If you are stuck on the 1U form factor, then Apple suggests that you put Mac Minis into racks using adapter kits from MK1 Manufacturing, which come in a bunch of different styles. One puts two Mac Minis side-by-side in a 1U tray with a slide that costs $135. A more interesting rack called the Mini-Colo puts 14 Mac Minis and their power supplies in a 4U chassis for $165.

The Mac Mini comes with a single 2.66GHz Core 2 Duo chip from Intel, 4GB of memory, two 500GB disks, and a single Gigabit Ethernet port. There are no PCI-Express slots in it to attach to external disk arrays, like the kinds that digital media and education customers using Apple servers tend to need.

You can double the memory up to 8GB. That's it for expansion. The Mac Mini can do basic server tasks for about 50 users, says Apple, compared to around 500 for Xserve and Mac Pro machines. At $999, the Mac Mini is relatively cheap per unit, but it takes ten of them to match the performance of an Xserve for basic workgroup jobs and they cannot be clustered to present an image to end users as if they were one big, virtual Xserve. (This would be very useful.)

I know what you are thinking. Why doesn't Apple just let Snow Leopard Server run on regular Xeon-based servers from Dell, Hewlett-Packard, or IBM? Parallels and VMware even have virtual machine hypervisors that can even be used on servers to host Snow Leopard Server instances and run them side-by-side with Linux or Windows instances.

Alex Grossman — who was formerly director of server and storage hardware for Apple's product marketing group and who is now chief executive officer at Active Storage, which is working on a next-generation RAID storage product for Mac shops — doesn't think this is likely to happen.

"Only Apple can speak for Apple, of course," Grossman says. "But they tried licensing software before and then yanked it back. I doubt very much Apple would allow it to open up. It becomes a control issue and how much work you need to do to certify on different platforms."

That said, Grossman says that for many video processing and rich media customers that have been using Xserves — like the production companies behind popular TV shows — will have a hard time shifting away from Xserves to Mac Pros or Mac Minis.
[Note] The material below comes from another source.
Simulation summary

BiLiOS in #129 by vdW-DF-cx (remark: without LO-TO splitting) => highest optical phonon frequency at Γ 494 cm⁻¹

The Xserves are used to store metadata as well as linking out to storage arrays or sometimes act as storage arrays themselves.
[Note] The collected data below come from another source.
formula & space group & case & functional & remark & result \\
\hline
A15 trimolybdenum silicide(110) slab & Pm-3n & - & r²SCAN+rVV10 & - & surface energy 3.10 J/m² \\
Ga27As26N & P1 & - & HSE06 & - & energy of formation -0.42 eV per atom \\
BiIn17Mo3O36 & P1 & - & HSE06 & - & calculated band gap with spin-orbit coupling 2.68 eV; density 7.07 g/cm³; energy above competing phases 50 meV/atom \\
sodium thallide(110) slab & Fd-3m & - & r2SCAN & - & surface energy 0.35 J/m² \\
Co3Ni8 & C2/m & - & r2SCAN & - & net moment 1.03 μB per atom \\
Li4GaTiSi2O8(PO4) & Cc & - & r2SCAN & - & density 3.17 g/cm³; energy above competing phases 109 meV/atom; cohesive energy 5.54 eV/atom \\
α-Ta2C & P-3m1 & (01-12) surface & PBEsol & - & surface energy 3.23 J/m² \\
Sc17RuMo3O36 & P1 & - & r2SCAN & - & energy of formation -3.35 eV per atom \\
CdSb4Se7 & C2/m & - & r²SCAN+rVV10 & - & volume 27.2 Å³ per atom \\
orthorhombic barium indate(010) slab & - & - & r2SCAN & - & surface energy 1.01 J/m² \\
NdCo4Ga & P6/mmm & - & r2SCAN & - & density 8.35 g/cm³; energy above competing phases 64 meV/atom; states at Fermi level 0.66 per eV per atom \\
C6H8N4S & P21/c & - & r²SCAN+rVV10 & - & energy of formation -0.11 eV per atom \\
MgZn3Se4 & Pmn21 & - & r²SCAN+rVV10 & - & volume 23.3 Å³ per atom \\
Ag26HgF27(110) slab & Fm-3m & - & r2SCAN & - & surface energy 0.49 J/m² \\
Ag16CuHg7Si8O32 & P2 & - & r2SCAN & - & shear modulus 20 GPa; Young's modulus 55 GPa \\
Li2CaAg(101) slab & Pnna & - & r2SCAN & - & work function 2.78 eV \\
La3YO6 & Ia-3 & - & r²SCAN, averaged at 300 K, over all directions & - & mean hole mass 1.95 mₑ \\
Sc5Ru19P12 & P-62m & - & r2SCAN & - & bulk modulus 231 GPa \\
gunningite (ZnSO4·H2O) & - & - & r²SCAN+rVV10 & - & calculated band gap 5.26 eV \\
Cd3UO6 & P21/c & - & HSE06 & - & calculated band gap 3.58 eV \\
Ta3Mo(114) slab & Immm & - & r2SCAN & - & work function 4.10 eV \\
KCuHfS3(010) slab & Cmcm & - & r²SCAN+rVV10 & - & surface energy 0.46 J/m² \\
niobium digermanide(0001) slab & P6222 & slab: large & RPBE & - & adsorption energy of H by RPBE 0.02 eV; adsorption energy of N by RPBE -0.07 eV; adsorption energy of H less that of N by RPBE 0.086 eV \\
InNb3O9 & Cc & - & r2SCAN & - & calculated band gap 2.81 eV \\
Au2Cd3(02-21) slab & P-3m1 & - & r2SCAN & perhaps lowered by a distortion & surface energy 0.74 J/m² \\
Bi4O4Se3 & Amm2 & - & HSE06 & - & net moment 0.00 μB per atom \\
Sr3BiN & Pm-3m & - & r²SCAN+rVV10 & - & net moment 0.00 μB per atom \\
Ge5TeSe4 & R3m & - & r²SCAN+rVV10 & - & bulk modulus 39 GPa \\
Cu3GaO6 & C2/m & - & r2SCAN & - & volume 11.1 Å³ per atom \\
KZnInSe3 & Cmcm & - & r2SCAN & - & volume 26.7 Å³ per atom \\
InGeSe3 & P-31m & interstitial C & the study of a defect (r²SCAN+rVV10, against HSE06's band edges) & - & defect's formation energy in mid-gap, under the growth that favours it 3.71 eV; interstitial's formation energy in mid-gap, from its element 3.71 eV \\
Lu2TiO5 & Cmcm & - & r2SCAN & - & energy of formation -3.62 eV per atom \\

"These are huge, 24x7 operations with big deadlines," says Grossman. "It leaves an opportunity for companies like Active Storage. And we'll have some products soon hopefully to address that."
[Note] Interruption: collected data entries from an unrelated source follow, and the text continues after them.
Computed values

Sc3AlO6 (R3), under 9 GPa / DFT-r2SCAN / computed band gap Eg: 5.0 eV
WGe2 (I4/mmm), +2.4% (001) biaxial strain / PET-MAD-S 1.6 (machine-learned potential) / V/N: 16 Å³/atom
In8Sb2AsP3 (Pm) / PET-MAD-S 1.6 (machine-learned potential) / modulus of rigidity (Hill average): 15.71 GPa / isotropic Young's modulus in the Voigt–Reuss–Hill (VRH) scheme: 43.00 GPa / polycrystalline Poisson's ratio ν (Hill average): 0.368 / longitudinal wave velocity of the polycrystalline aggregate: 3.415 km s⁻¹ / transverse acoustic velocity vT in polycrystalline form: 1.560 km s⁻¹ / Debye temperature from elastic constants: 180.4 K
CrFeIr2 (Pmmm), +2% (001) biaxial strain / DFT-PBEsol (remark: doubtful) / electronic DOS in a window of about ±0.2 eV centered on the Fermi energy: 1.037 states/eV per atom / average band velocity magnitude at EF: 3.284 10⁵ m/s / spin polarisation of the electronic states near the Fermi level: -4.22 % / maximum local spin moment: 2.427 μ_B / magnetocrystalline anisotropy per atom (positive favours an easy axis over an easy plane): -0.360 meV/atom / MCA energy density (+ easy axis, − easy plane): -4.404 MJ/m³
Mg2MnCdSeTe3 (Pm) / rSCAN (remark: not the ground state; doubtful: it includes the strain energy of another functional's geometry) / E_f: -0.9 eV atom⁻¹
Sc2O3 (R-3c) / DFT-r2SCAN / V/N: 12 Å³/atom [observed: Sc2O3 (Ia-3): volume 11.80 Å³/atom (diffraction)]
Cs2NaBi (P6_3/mmc) / DFT-r2SCAN / modulus of rigidity (Hill average): 6.57 GPa / isotropic Young's modulus in the Voigt–Reuss–Hill (VRH) scheme: 16.34 GPa / C11: 21.38 GPa / C12: 7.48 GPa / C13: 6.20 GPa
AgBaCoH6 (F-43m) / DFT-HSE06 / computed band gap Eg: 4.2 eV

Grossman is not tipping his cards quite yet about what Active Storage has cooking. But he did put out a teaser letter to Apple customers where he talked a bit about his company's ActiveRAID arrays, which were launched back in December 2008, and how they might be enhanced to help Apple server shops. After killing off its own Xserve RAID arrays, Apple gave its blessing to Promise Technology's VTrak E-Class RAID Subsystem, which it is still selling today, in fact.

"As long as Apple continues to build the Xsan client, there are things you can still do," Grossman tells El Reg. The reason, he explains, is that the Xsan2 client is compatible with Quantum's StorNext FX2 file system, which supports Unix, Linux, and Windows clients as well as Mac OS clients for file sharing across Promise RAID and presumably soon ActiveRAID arrays. This is not ideal for pure Mac OS shops, says Grossman, because you lose the simplicity of a single operating system environment — the "it just works" factor — when you start mixing Mac OS platforms with Windows or Linux boxes. But, it's not like Apple is giving its customers a big choice.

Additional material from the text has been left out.